3.2.2 Dependent variable—TECC

The dependent variable, TECC, represents the ability of the destination to manage the increasing tourists' activities without any degradation in the destination. To estimate the TECC index, this paper establishes an evaluation index system based on the DPSIR model proposed in 1993 by the European Environmental Agency (Bushra et al., 2009). The DPSIR model describes a general chain that triggers environmental problems between origin and outcome (Sun et al., 2016), and is an effective approach for exploring the relationships between environmental systems and socioeconomic systems. In the DPSIR framework, social, economic, and population development act as drivers that exert pressure on the environmental system, leading to state changes and a range of impacts that may require responses; while the responses can simultaneously generate feedback to the drivers, reduce the pressures, improve the states, and reduce negative impacts, thus creating a feedback loop of Driver- Pressure-State-Impact-Response (Atkins et al., 2011; Marinella et al., 2017; Zhao et al., 2021).

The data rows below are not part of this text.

First-principles data

Compound	Symmetry	Case	experimental value	Functional	Result
Rb2Si2Se5	C2/c, No. 15	ε_biax = -3.6% in the (001) plane	-	GW (G₀W₀@PBEsol)	calculated min. direct gap 3.822 eV
As2S2Se	R3m, No. 160	under biaxial strain of +1% in the (0001) plane, other dimensions fixed	-	r2SCAN+D3(BJ)	calculated min. direct gap 0.861 eV
RbKNaSb	P-6m2	-	-	r2SCAN meta-GGA	calculated min. direct gap 0.761 eV
CaRhO6Br	P312, No. 149	ε_biax = +2.4% in the (0001) plane	-	B1WC	calculated min. direct gap 2.450 eV
C8H10N2Se6	P1, No. 1	-	-	DFT-LDA	calculated min. direct gap 0.193 eV
ZnIn2GeO6	R3	-0.8% uniaxial strain along [0001]	-	HSE06 hybrid DFT	calculated min. direct gap 3.394 eV; strain energy 0.511 meV atom⁻¹; uniaxial stress (+ tensile, − compressive) -1.473 GPa
C6H4ClNO2	P1, No. 1	under 6 GPa pressure	-	HSE06+D3(BJ)	calculated min. direct gap 4.142 eV
HfRe2S3Se2Te	Cm, No. 8	ε_biax = -1.6% in the (001) plane	-	rev-vdW-DF2	calculated min. direct gap 0.873 eV
ordered Mg0.25Zn0.75Se	P-43m, No. 215	-	-	evGW0@r2SCAN	calculated min. direct gap 3.199 eV
C16H10HgN4O2	P-1, No. 2	under 4 GPa pressure	-	rVV10	calculated min. direct gap 1.396 eV
tungsten diselenide	P-6m2, No. 187	under 2 GPa pressure	WSe2 (2H, P63/mmc) at ambient pressure: smallest direct gap = 1.71 eV (77 K, A exciton transition energy, exciton binding not added)	HSE06+D3	calculated min. direct gap 2.223 eV
C4H3IN2	P21/c, No. 14	same cell size and shape as C4H3BrN2	-	PBEsol+D3(BJ)	calculated min. direct gap 2.488 eV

Combined with the population, economy, tourism resources, and environmental conditions, and based on the analysis of previous research results (Zhang et al., 2008; Liu, 2010; Gai et al., 2018) and fully considering the availability and representativeness of the data, this paper establishes an evaluation index system of TECC based on the DPSIR model, which consists of 5 subsystems and 30 indicators (Table 1).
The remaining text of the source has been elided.